Mexican activists are at odds on the best approach for firm to serve loyal customers

By Oscar Avila and Antonio Olivo, Tribune staff reporters

The resentment some Mexicans feel toward the money service that has become their lifeline is apparent in a flier making the rounds on both sides of the border. “Western Union, your fees are a rip-off,” it says, showing the image of a masked bandit.

The familiar black-and-gold sign of Western Union is a fixture in Mexican towns like Nochistlan and immigrant enclaves in the U.S., a symbol of the popular yet polarizing mechanism through which workers send remittances to their families south of the border, a flow that totaled $23billion last year.

Now, the complex relationship between Western Union and its Mexican clients has taken another turn as a bloc of Mexican community leaders urges countrymen to boycott the company.
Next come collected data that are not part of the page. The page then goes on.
DFT results

| Formula | Symmetry | System | Method | Remark | Calculated band gap [eV] | experiment |
|---|---|---|---|---|---|---|
| triclinic AlGaMgSe3Te | #1 | - | HSE06 | - | 2.8 | - |
| Ti2VB6 | P6/mmm | - | HSE06 | - | 0.0 | - |
| cubic GaCoFeTi | #216 | in the unit cell of TiFeCoAl | LDA | - | 0.0 | - |
| tetragonal copper thiogallate | #115 | in the unit cell of CuGaSe2 | B3PW91 | - | 1.4 | unstrained CuGaS2 (chalcopyrite, I-42d): band gap 2.43 eV (300 K) |
| trigonal AlInSb2 | #156 | - | HSE06 | - | 1.1 | - |
| ScIn2GaO6 | P-6m2 | - | CAM-B3LYP | - | 6.6 | - |
| Ti3Mo3Ge2Si | P-62m | +2% uniaxial strain along [0001], other dimensions held | PBEsol | - | 0.0 | - |
| cooperite (platinous sulfide) | - | (100) biaxial strain, ε = -3% | MS-PBEl | - | 0.6 | unstrained PtS (P42/mmc): band gap 1.4 eV (powder, diffuse reflectance) |
| tetragonal InHCl | #139 | at 4 gigapascals | HSE06 | - | 3.0 | - |
| Heusler SnCo2Mn | - | [110] axis strained uniaxially by +1.5% | r2SCAN+rVV10 | - | 0.0 | - |
| monoclinic RbKSiF2Cl4 | #8 | - | WC | - | 4.4 | - |
| FrTl2NbSe4 | I-42m | - | HSE06 | - | 2.9 | - |
| MgLa2Hg3 | P4/mmm | - | HSEsol | - | 0.0 | - |
| tetragonal PtSr3O4 | #139 | - | r2SCAN | doubtful: two programs disagree under PBEsol | 2.4 | - |
| monoclinic ZnGePSb | #9 | - | CAM-B3LYP | - | 3.5 | - |
| trigonal SnNaKF6 | #149 | - | r2SCAN | - | 6.5 | - |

First-principles data

When unstrained ZnS (4H, P63mc) is measured, the band gap is 3.85 eV.
Q: What does DD-r2SCANH give for 4H-ZnS (+0.5% [0001] uniaxial strain) (remark: doubtful: the result may owe much to the strain of another method's geometry)?
A: The calculated band gap is 3.7 eV.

DFT results

DFT-r2SCAN predicts that MnFe2Co3 in P-3m1, trigonal has a magnetic moment per atom of 2.33 μB/atom.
Within r²SCAN+rVV10, Mo(CO)6 adsorbed on a full inhibitor layer of benzaldehyde (bound by benzaldehyde → C7H5O* + ½ H2; 2.0 per nm²) on bare W(110) (1.48 nm² cell) is found to have a shortest distance from the molecule's O to the surface's W of 2.19 Å, a z-position of the precursor Mo relative to the top heavy atom of the undisturbed layer of 2.9 Å and a net Bader charge on the adsorbed molecule of -0.24 e.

Calculated properties

1. CaCd3O2S2 (Pmm2, no. 25): DFT-PBEsol (remark: doubtful: the cell and its end members may not have kept one structure) energy of mixing from Ca2OS and Cd2OS in the Pmmn structure -42.23 meV/atom
2. CaCdOS (Pmm2, no. 25): MACE-MPA-0 (machine-learned potential) (remark: doubtful: the cell and its end members may not have kept one structure) energy of mixing from Ca2OS and Cd2OS in the Pmmn structure -22.52 meV/atom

Compound	Space group	Case	Theory	Remark	Result
trigonal Mn$_{3}$Rh$_{2}$Pt	P-3m1, No. 164	(10-10) surface plane, film thickness 3.7 Å	r2SCAN	-	surface energy 2.16 J/m2
triclinic Sn$_{5}$SiGe$_{6}$	P1, No. 1	Pb$_{\mathrm{Sn}}$ (next to 3 Ge and 1 Sn), 1 in every 10 substituted	HSE06	doubtful: it includes the strain energy of another functional's geometry	substitution energy 0.54 eV
tetragonal Ta$_{2}$WC$_{3}$	I4/mmm, No. 139	-	PBEsol	-	lowest optical phonon at the zone centre (negative if imaginary) 112.2 cm⁻¹
cubic PdTl$_{2}$Cl$_{6}$	Fm-3m, No. 225	(111) surface plane, film thickness 11.2 Å	optB88-vdW	-	surface energy 0.22 J/m2
monoclinic In$_{4}$Ga$_{3}$As$_{6}$Sb	Cm, No. 8	-	r2SCAN	-	lattice constant a 7.337 Å; lattice constant b 4.236 Å; lattice constant c 24.40 Å
rhombohedral Ti$_{7}$Ni$_{6}$	R-3m, No. 166	-	SevenNet-l3i5 (machine-learned potential)	without LO-TO splitting	highest zone-center phonon 321 cm-1
monoclinic Pt$_{4}$Ni$_{3}$Ga	C2/m, No. 12	Vac$_{\mathrm{Ga}}$[0], calculated in a cell of 32 atoms	PBEsol	-	density of states within about 0.4 eV of the Fermi level 1.267 states/eV per atom; spin polarisation near the Fermi level -31.27 %; net spin moment of the cell 10.78 μB; largest spin moment on one atom 0.720 μB
monoclinic Zr$_{8}$N$_{2}$O$_{3}$	C2/m, No. 12	(110) surface plane, film thickness 11.0 Å	r2SCAN	-	density of states within about 0.2 eV of the Fermi level 0.632 states/eV per atom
Formula, Space group, Method, Volume [Å³ per atom]
monoclinic Cu5V, No. 10, MACE-MPA-0 (machine-learned potential), 12.5
tetragonal NiPtCo3Fe5, No. 99, PBEsol, 11.5
Sr2Cu2Zn, C2/m, PBEsol, 23.5
MnRu2Al5, I4/mmm, PET-OMat-S (machine-learned potential), 13.8
tetragonal BiIn2LiSe2, No. 119, r2SCAN, 30.1
rhombohedral CuRb5Sb2, No. 166, HSE06, 40.7
tetragonal PtNiTl4Br8, No. 139, r2SCAN, 34.4
tetragonal NbSrNO2, No. 108, HSE06, 13.3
Task: estimate the r2SCAN result for CsLiTeBr4Cl2 in C2.
Answer: ΔH_f -1.28 eV/atom

Q: What does LDA give for ordered YAs0.2Sb0.8 in I4/mmm (remark: doubtful: it includes the strain energy of another functional's geometry)?
A: The ΔH_f is -1.29 eV/atom.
{"formula": "In3Ga3TeSe5Cl6", "sg": "P-1", "xc": "HSE06 hybrid DFT", "calculated bandgap [eV]": 3.32}
{"formula": "Bi2Th2O6Se", "sg": "I4/mmm", "xc": "HSE06 hybrid DFT", "calculated bandgap [eV]": 0.95}
{"formula": "WFe2B3", "sg": "Cmcm", "xc": "r2SCAN meta-GGA", "calculated bandgap [eV]": 0.00}
{"formula": "ordered Mg0.5Cd0.5Sb", "sg": "P2_1/c", "xc": "HSE06 hybrid DFT", "calculated bandgap [eV]": 0.90}
{"formula": "CaAlTiN3", "sg": "Cc", "xc": "HSE06 hybrid DFT", "calculated bandgap [eV]": 3.88}
{"formula": "GeICl", "sg": "Pnma", "xc": "HSE06 hybrid DFT", "calculated bandgap [eV]": 3.27}
{"formula": "Zn2HfTiN4", "sg": "Pc", "xc": "DD-RSH-CAM with spin-orbit coupling", "calculated bandgap [eV]": 3.30}
{"formula": "KSnSb", "sg": "P63mc", "xc": "HSE06 hybrid DFT", "calculated bandgap [eV]": 0.70, "measured": "band gap 0.54 eV (powder, diffuse reflectance)"}
{"formula": "YBi5Ti3MoO18", "sg": "P1", "xc": "HSE06 hybrid DFT", "calculated bandgap [eV]": 2.89}
{"formula": "MnPtRh2O6", "sg": "R3", "xc": "r2SCAN+U", "calculated bandgap [eV]": 0.78}
{"formula": "Mg2CoB6", "sg": "Pmma", "xc": "DFT (PBEsol)", "calculated bandgap [eV]": 0.00}
{"formula": "Ga5P3Se3", "sg": "Pc", "xc": "HSE06 hybrid DFT", "calculated bandgap [eV]": 2.05}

DFT results

Task: estimate the r²SCAN+rVV10 result for an InTe5(001) slab (Cm).
Answer: surface formation energy 0.33 J/m²

Q: What does DFT (r2SCAN) give for a NaAl12(110) slab (I4/mmm)?
A: The surface formation energy is 0.80 J/m².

DFT results

- ordered Sn0.5Ge0.5Te in C2/m, monoclinic, C2/m configuration: SCAN (remark: doubtful: it includes the strain energy of another functional's geometry) relative energy vs. C2 ordering 4.675 meV atom⁻¹
- Hf2ZrCN2 in C2, Imm2 order: r2SCAN (remark: doubtful: it includes the strain energy of another functional's geometry) relative energy vs. C2 ordering 0.606 meV atom⁻¹
- Nb4AsP3 in P1: AM05 (remark: doubtful: it includes the strain energy of another functional's geometry) relative energy vs. C2 ordering -3.262 meV atom⁻¹
- ScInSi2O7 in C2/m, monoclinic: PBE relative energy vs. C2 ordering -0.748 meV atom⁻¹
- Cd2Sn2AsP3 in Pc, monoclinic: r²SCAN+D3(BJ) (remark: doubtful: it includes the strain energy of another functional's geometry) relative energy vs. C2 ordering 31.16 meV atom⁻¹
- In2Ga2AlSb5 in F222, orthorhombic: r2SCAN relative energy vs. C2 ordering -1.963 meV atom⁻¹
- ordered TiSi0.5Ge1.5 in Pc, monoclinic: revTPSS (remark: doubtful: it includes the strain energy of another functional's geometry) relative energy vs. C2 ordering -3.629 meV atom⁻¹
- ordered Mg0.375Zn0.625O in Amm2, orthorhombic: r2SCAN (remark: doubtful: it includes the strain energy of another functional's geometry) relative energy vs. C2 ordering 2.130 meV atom⁻¹
- Li2TaNbO6 in C2/m, monoclinic: LDA (remark: doubtful: it includes the strain energy of another functional's geometry) relative energy vs. C2 ordering -0.035 meV atom⁻¹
Simulation summary

rhombohedral Al₃CoO₆ (R3, No. 146) | r2SCAN+U | formation energy -2.83 eV atom⁻¹
KTaS5 (C2221) | r2SCAN+rVV10 | formation energy -0.86 eV atom⁻¹
tetragonal CaNaSi₄ (I4̄m2, No. 119) | DFT (r2SCAN) | formation energy -0.13 eV atom⁻¹
VRe5B3 (Fmm2) | DFT (r2SCAN) | formation energy -0.35 eV atom⁻¹
orthorhombic ZnO₂H₂ (Pmn2₁, No. 31) | r2SCAN+rVV10 | formation energy -1.27 eV atom⁻¹; vs measured: ZnO2H2 (phase not stated): formation enthalpy -642.2 kJ/mol, or -1.331 eV/atom (precipitate)
monoclinic Ir₂Sr₃O₉ (Cm, No. 8) | r2SCAN+rVV10 | formation energy -1.95 eV atom⁻¹
monoclinic PtOsNp (Cm, No. 8) | DFT (PBE) | formation energy -0.28 eV atom⁻¹
hexagonal Fe₃HfB₂ (P6/mmm, No. 191), nonmagnetic calculation | DFT (PBE) | formation energy -0.45 eV atom⁻¹
tetragonal RbOH·2H₂O (I4mm, No. 107) | r2SCAN+rVV10 | formation energy -1.25 eV atom⁻¹; vs measured: RbOH(H2O)2 (phase not stated): formation enthalpy -251.73 kcal/mol (single crystal, 298 K)
cubic FeCuF₆ (Pn3̄, No. 201) | r2SCAN+U | formation energy -2.16 eV atom⁻¹
tetragonal ReTi₄ (I4/m, No. 87) | DFT (PBE) | formation energy -0.19 eV atom⁻¹
monoclinic Sn₄Rh (P2₁/m, No. 11) | DFT (r2SCAN) | formation energy -0.16 eV atom⁻¹
Rh2PbBi (P-6m2) | DFT (r2SCAN) | formation energy -0.18 eV atom⁻¹
orthorhombic V₂TiO₄ (Imma, No. 74) | r2SCAN+U | formation energy -2.62 eV atom⁻¹
ScMoC2 (P63/mmc) | DFT (r2SCAN) | formation energy -0.31 eV atom⁻¹
tetragonal Nb₃TaO₅ (I4̄m2, No. 119) | DFT (r2SCAN) | formation energy -2.38 eV atom⁻¹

[r²SCAN] Y2MnZnC in P4/mmm, (110) surface, ending in MnZnC over 2 Y: electron work function = 4.40 eV
[r²SCAN] Ta5Mn (110) surface in P4/mmm, terminated by Ta5Mn over Ta5Mn: electron work function = 4.69 eV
DFT (r2SCAN) predicts that Pb2CuMoO6 (lead copper molybdenum oxide) [C2/c] has an atomic volume of 17.5 Å³/atom.
DFT (r2SCAN) gives Sr2Rh intermetallic [Fm-3m] an atomic volume of 32.2 Å³/atom.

DFT results

tetragonal NiHfLa (P4/nmm) by r2SCAN-L -> average volume per atom 23 Å³ per atom
tetragonal zirconium monosulfide (I4₁md) by GFN1-xTB (tight binding) -> average volume per atom 20 Å³ per atom; vs measured: ZrS (P4/nmm): volume = 19.88 Å³/atom (diffraction)
monoclinic NiHfSi₄ (C2/m) by AM05 -> average volume per atom 15 Å³ per atom
tetragonal Ir₂TaMg (P4/mmm) by DFT (PBEsol) -> average volume per atom 15 Å³ per atom
TiOsIrAl (F-43m) by rSCAN -> average volume per atom 14 Å³ per atom
KRhF6 (R-3) by DFT (PBEsol) -> average volume per atom 15 Å³ per atom
SrZnO2 (Pnma), at 8 GPa by DFT (PBEsol) -> average volume per atom 12 Å³ per atom; vs measured: SrZnO2 (Pnma) at ambient pressure: volume = 13.90 Å³/atom (diffraction)
HfZrSe3Te (P3m1), +2% biaxial strain in the (0001) plane by rVV10 -> average volume per atom 28 Å³ per atom
Ir3Ga (Cmmm) by vdW-DF-cx -> average volume per atom 14 Å³ per atom
tetragonal HgZn₂YMg (I4̄m2) by HSEsol -> average volume per atom 20 Å³ per atom
FePtNi (I4mm), +0.8% biaxial strain in the (110) plane by DFT-LDA -> average volume per atom 12 Å³ per atom
monoclinic Ag₂CuC₃N₃Se₃ (Cm) by DFT (PBEsol) -> average volume per atom 23 Å³ per atom
tetragonal RuW₂Ta₃ (P4/mmm) by SOGGA11 -> average volume per atom 17 Å³ per atom
monoclinic MnBa₂H₇ (Cm) by WC -> average volume per atom 13 Å³ per atom
orthorhombic Cu₄TiAgPt₄ (Pmmm), under 20 GPa by PET-OMat-S (machine-learned potential) -> average volume per atom 13 Å³ per atom
In2Ga2Te5Se (Cm) by PET-OMat-S+D3(BJ) (machine-learned potential) -> average volume per atom 31 Å³ per atom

Ga2B2As3Sb (P1) was studied in DFT-r2SCAN, where its length of lattice vector a equals 3.739 Å, its lattice constant b equals 6.536 Å, its cell length c equals 6.633 Å, its crystallographic density D_x equals 5.505 g/cm³, its average nearest-neighbor distance equals 2.210 Å and its mean interatomic distance between gallium and its 4 nearest neighbouring atoms equals 2.460 Å.
Within DFT-PBEsol, a neutral In-on-Ag antisite defect (In_Ag) in InAg₂Au₃ (P6̄m2) (24-atom cell, from the pure elements) (remark: doubtful) is found to have a formation energy E_f of -0.14 eV.
VInSe₂(112̄0) (P6̄m2) (6.6 Å film) was studied in HISS (remark: doubtful: it includes the strain energy of another functional's geometry), where its surface energy equals 0.56 J m⁻².
The (11-20) surface of Zr2PbC (P63/mmc) (8.4 Å film) was studied in HSEsol, where its E_vac − E_F equals 3.53 eV.
Within DFT-HSE06, FeCN₂ (P6₃/mmc) (remark: not the ground state) is found to have a maximum atom-resolved spin moment of 3.663 μ_B.
MnGe₂(101) (I4/mcm) (13.2 Å film) was studied in MS0, where its net spin moment equals 0.82 μB/atom.
Within r²SCAN+D3(BJ)+SOC, a neutral vacant Pt site (Va_Pt) in InPt₂Sc₂ (P4/mbm) (30-atom cell) is found to have a D(E) averaged from about 0.4 eV below to about 0.4 eV above E_F of 0.603 states/eV per atom.
The (100) surface of Co2AgCu (I4/mmm) (3.6 Å film) was studied in DFT-r2SCAN, where its net spin moment equals 1.02 μB/atom.
Hf substituting for Ti (site 4 of 4) in Ti8CN4 (P-4m2) (1 in 16) was studied in DFT-r2SCAN, where its length of lattice vector a equals 4.219 Å, its cell length c equals 8.666 Å, its average nearest-neighbor distance at the 3-coordinate dopant site equals 2.177 Å and its relative change in mean atomic volume equals 1.550 %.
A Mo dopant on a Zr site (Mo_Zr) in Pd₉Zr₂Ca (P4/mmm) (1 in 4) was studied in DFT-r2SCAN, where its length of lattice vector a equals 4.001 Å, its cell length c equals 12.09 Å, its average nearest-neighbor distance at the 12-coordinate dopant site equals 2.774 Å and its relative change in mean atomic volume equals -1.326 %.
Within HISS+SOC, a slab cut parallel to the (112̄0) plane of MgCN₂ (about 8 Å thick, with Zn for the outermost Mg) is found to have an ionization potential (IP) of 6.79 eV.
Si₆C₅Ge (P4̄m2) was studied in PBEsol+D3(BJ) (remark: doubtful: the cell's symmetry or starting geometry may have kept it from a lower structure), where its D(E) averaged from about 0.4 eV below to about 0.4 eV above E_F equals 0.123 states/eV per atom.
Within DFT-HSE06, Pb8Se3Te5 (P-4m2) is found to have a calculated width of the largest electronic gap close to E_F of 0.781 eV and a calculated HOMO-LUMO gap of 0.781 eV.
Within DFT-HSE06, the (110) surface of La2AuGe (P4/mmm) (10.3 Å film) (remark: doubtful) is found to have a D(E) averaged from about 0.2 eV below to about 0.2 eV above E_F of 0.495 states/eV per atom.
Within HSE06+D3(BJ), a neutral Te-on-Nb antisite in ZrNbTe4 (P-3m1) (24-atom cell) is found to have a D(E) averaged from about 0.4 eV below to about 0.4 eV above E_F of 0.378 states/eV per atom.
Within DFT-PBEsol, neutral H at an interstitial site (Hᵢ) in monoclinic CoBa₂Si₂O₇ (24-atom cell) is found to have a net μ_spin per cell of 5 μ_B and a maximum atom-resolved spin moment of 2.355 μ_B.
According to DFT (LDA), GaAl5N5P (space group P3m1, No. 156) has an a-axis lattice constant of 3.185 Å and a lattice constant c of 15.78 Å. According to rev-vdW-DF2, arsenic replacing selenium (AsSe) in WMoSe2Te2 (space group P-6m2, No. 187) (1 in 8) has an a-axis lattice constant of 3.431 Å, a lattice constant c of 13.29 Å, an average of the 3 shortest interatomic distances from the doping site of 2.559 Å and a change in average atomic volume of -1.166 %. Measurements on Zr0.5Ti0.5O2 (orthorhombic, Pbcn) find a density of 5.15 g/cm³ (theoretical density from unit cell). At the DFT-PBEsol level, ordered Zr0.5Ti0.5O2 (space group P2/c, No. 13) shows an a-axis lattice constant of 5.473 Å, a b-axis length of 5.490 Å, a lattice constant c of 5.755 Å, a crystal density of 4.411 g/cm^3, a mean nearest-neighbour distance of 1.945 Å and a conventional unit cell angle β of 117.8 deg. At the DFT-r2SCAN level, LiH2OBr (space group Cmcm, No. 63) shows a computed largest spacing between adjacent energy levels near the Fermi level of 5.165 eV and a computed energy gap between occupied and unoccupied states of 5.165 eV. In the lab, MgO (phase not stated) shows a band gap of 7.8 eV (bulk value, approximate). At the DFT-HSE06 level, h-MgO (space group P63/mmc) shows a computed energy gap of 4.87 eV. At the DFT-PBE level, TiPtCuAl3(010) (space group Amm2, No. 38) (7.4 Å film) shows a work function Φ of 4.04 eV. At the DFT-r2SCAN level, Mo2CoS4(001) (space group C2/m, No. 12) (10.8 Å film) shows an electronic density of states near the Fermi level (within about 0.2 eV) of 0.717 states/eV per atom. According to DFT-PBE, PtCuAl3(11-20) (space group P3m1, No. 156) (6.4 Å film) has a work function Φ of 4.57 eV.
Calculated properties

crystal, case, method, remark, log10 of the rate constant of the reverse reaction in s⁻¹ at 250 °C
pristine W(110), "reaction HfCl4 → HfCl3* + Cl*, 1.13 nm² cell, gas at 10 Pa", transition-state theory on r2SCAN+rVV10, this method missed its lab check on sticking probabilities; other bonds change too, 12.2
Computed values

tungsten diphosphide (WP₂) in C2/m, No. 12, (100) surface plane, t_film = 7.4 Å; GGA-PBEsol; surface energy γ 1.81 J/m^2
HfZrSnS₆ in P3m1, No. 156, substitutional La impurity at the Zr site, 1 of 4 replaced; PBE+D3(BJ); calculated maximum gap around the Fermi energy 0.675 eV; calculated E_LUMO − E_HOMO 0.000 eV
SnSSe in P2₁/m, No. 11, nanosheet, thickness of 2 layers; HSE06@PBE; IP 6.57 eV
ordered In₀.₅Ga₀.₅Se in P3m1, No. 156, nanosheet, thickness of 3 layers; LDA (remark: doubtful); IP 5.53 eV
spinel magnesium gallate, neutral Mg-on-Ga antisite defect, vs. pure elements, 28 atoms/cell; r²SCAN (remark: doubtful: it includes the strain energy of another functional's geometry); ΔEf 0.72 eV
HfSnS4 in P21, (100) surface, 6.2 Å film; GGA-PBEsol; ⟨dNN⟩ 2.390 angstrom; slab thickness between the outermost nuclei 5.586 angstrom; min. internuclear distance 2.354 angstrom
ordered In₀.₂₅Ga₀.₂₅Al₀.₅Sb in Cm, No. 8; MACE-MPA-0 (machine-learned potential); enthalpy of formation -0.15 eV per atom
ordered In₀.₅Ga₀.₂₅Al₀.₂₅P₀.₇₅Sb₀.₂₅ in Pmm2, No. 25; r²SCAN; average volume per atom 24.9 Å3/atom
rock-salt niobium carbide, (001) surface plane, t_film = 13.4 Å; r²SCAN; E_vac − EF 3.67 eV; vs lab value: NbC (Fm-3m): work function 3.8 eV
LiBaP in P31m, No. 157, substitutional C impurity at the P site (next to 3 Ba and 6 Li), 1 of 9 replaced; GGA-PBEsol; total spin moment per cell 1 μ_B
In3GaP2As2 in P-4m2, Si substituting for Ga, 1 in 4; GGA-PBE; a-axis length 4.220 angstrom; length of lattice vector c 11.87 angstrom; ⟨dNN⟩ (dopant site, 4-fold coordination) 2.446 angstrom; relative change in volume per atom 0.153 %
ordered Ta₀.₅Nb₀.₅Cr₂ in P6₃mc, No. 186; r²SCAN; N(E) within ~0.4 eV of EF 0.893 states/eV per atom; energy relative to the composition-weighted average of TaCr₂ and NbCr₂ in their P63/mmc forms 0.462 meV per atom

Computed values

1. GaNi₂Pd (P4/mmm): HSE03 (remark: doubtful: it relaxed to a cell whose proportions differ from the given one's by over 8%; without LO-TO splitting) top zone-centre optical mode 241 cm-1
2. CrGe2 (I4/mmm): HSE06 (remark: without LO-TO splitting) top zone-centre optical mode 305 cm-1
3. La2CuGe (Fm-3m): SevenNet-l3i5 (machine-learned potential) (remark: without LO-TO splitting) top zone-centre optical mode 125 cm-1
4. hcp V (P6₃/mmc): PBEsol (remark: without LO-TO splitting) top zone-centre optical mode 338 cm-1
5. BeMgGe₂As₄ (I4̄): r2SCAN (remark: without LO-TO splitting) top zone-centre optical mode 475 cm-1
6. SnHgCuAgTe₄ (I4̄), at 2 GPa: PET-OMAD-S (machine-learned potential) (remark: without LO-TO splitting) top zone-centre optical mode 194 cm-1
7. Ta₂PbBa₃O₉ (P3̄m1): PBEsol (remark: without LO-TO splitting) top zone-centre optical mode 807 cm-1
8. pyrite-type PtSb2 (Pa-3): PBEsol (remark: without LO-TO splitting) top zone-centre optical mode 193 cm-1 [measured: highest zone-centre phonon = 202 cm⁻¹ (single crystal, 295 K, far-infrared reflectivity)]
9. D022 Pd₃V (I4/mmm), +3% shear deformation between [100] and [001]: PBEsol (remark: without LO-TO splitting) top zone-centre optical mode 224 cm-1
10. Ag₂Te₂Se (C2/m), +3.6% shear deformation between [100] and [010]: PBEsol (remark: without LO-TO splitting) top zone-centre optical mode 168 cm-1
11. MgCaPO₄F (C2/c): PBEsol (remark: without LO-TO splitting) top zone-centre optical mode 1043 cm-1
12. Pb₂Cu₂ScCa (P3̄m1): r2SCAN (remark: without LO-TO splitting) top zone-centre optical mode 206 cm-1
13. SnMgTe₂ (R3̄m), at 2 GPa: SevenNet-0 (machine-learned potential) (remark: without LO-TO splitting) top zone-centre optical mode 242 cm-1
14. V₂Nb (Fd3̄m): HSE06 (remark: without LO-TO splitting) top zone-centre optical mode 308 cm-1
15. BaPdAgGa (R3m): HSE06 (remark: without LO-TO splitting) top zone-centre optical mode 165 cm-1
16. ZrTiS₂Se₂ (P3̄m1), at 6 GPa: HSE06+D3(BJ) (remark: without LO-TO splitting) top zone-centre optical mode 400 cm-1
17. TaInO₄ (C2/m), [010] axis strained uniaxially by +1.5%: PBEsol (remark: without LO-TO splitting) top zone-centre optical mode 897 cm-1 [measured: unstrained TaInO4 (P2/c): highest zone-centre phonon = 829 cm⁻¹ (powder, Raman scattering)]
18. Al₂SrC₂ (P3̄m1): PET-MAD-S 1.6 (machine-learned potential) (remark: without LO-TO splitting) top zone-centre optical mode 588 cm-1
19. Al₅P₂AsN₂ (I4̄m2): PBEsol (remark: without LO-TO splitting) top zone-centre optical mode 602 cm-1
20. D022 Al₃V, [100] axis strained uniaxially by +1.6%: r2SCAN (remark: without LO-TO splitting) top zone-centre optical mode 393 cm-1
21. SnAg₄Pd (C2/m): HSE06 (remark: without LO-TO splitting) top zone-centre optical mode 167 cm-1
22. AlMoTi₂ (P4₂/mmc): PET-OMAD-S (machine-learned potential) (remark: without LO-TO splitting) top zone-centre optical mode 327 cm-1
23. InHf₂C (R3̄m): PBEsol (remark: without LO-TO splitting) top zone-centre optical mode 612 cm-1
24. GaLa₃Mg₂ (Cmmm): PET-OMat-S (machine-learned potential) (remark: without LO-TO splitting) top zone-centre optical mode 200 cm-1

Calculations on ordered MgTe0.25Se0.75 [I-42m] (ion: Mg, by: vacancy, directions: 1) with a learned potential (on structures that it relaxed and DFT didn't) yield a migration barrier for Mg by vacancies along the easiest path, by a learned potential of 0.61 eV.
Computed values

Crystal, Case, Functional, Remark, "Formation energy of the most stable site plus percolation barrier for migration, charge +1 [eV]"
interstitial H in amorphous InGaZnO4 of low density (5.24 g/cm³), "mean over samples, Fermi level at the conduction band minimum, against ½H2", DD-PBE0, "a learned potential made the glass; the activation energy is too high, to judge by measurements", 0.93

* AlPd3 (Cmcm): DFT-PBEsol calculated electronic band gap 0.00 eV
* BeZrN2 (P3m1): hybrid DFT (HSE06) calculated electronic band gap 2.96 eV
* RbOCN (Ima2): hybrid DFT (HSE06) calculated electronic band gap 6.28 eV
* WCs2Cl6 (I4/mmm): r2SCAN+rVV10 calculated electronic band gap 0.28 eV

Another faction, meanwhile, has teamed with Western Union to launch innovative job-creating ventures in needy towns, including Nochistlan, arguing that the company should be cultivated as an ally.

On one hand, residents in places like Nochistlan are grateful to wire-transfer companies such as Western Union for offering a financial lifeline to isolated places typically underserved by banks. But family members in the U.S. often grouse that the companies charge too much. For a same-day $100 transfer to Mexico, for example, Western Union charges nearly 15 percent.

The growing debate over the role of Western Union has split key organizers of the huge immigration marches held in Chicago over the past two years.

Liberal Mexican activists, including some labor leaders wary of corporate influence, joined the national boycott of Western Union last month. Those critics say the company has a social responsibility to help poor communities where it makes so much money and that its philanthropy lags behind the efforts of other corporations.

They consider that especially galling because Western Union had about $2.3 billion in revenues in the first six months of 2007, much of it from fees paid by immigrants sending money home.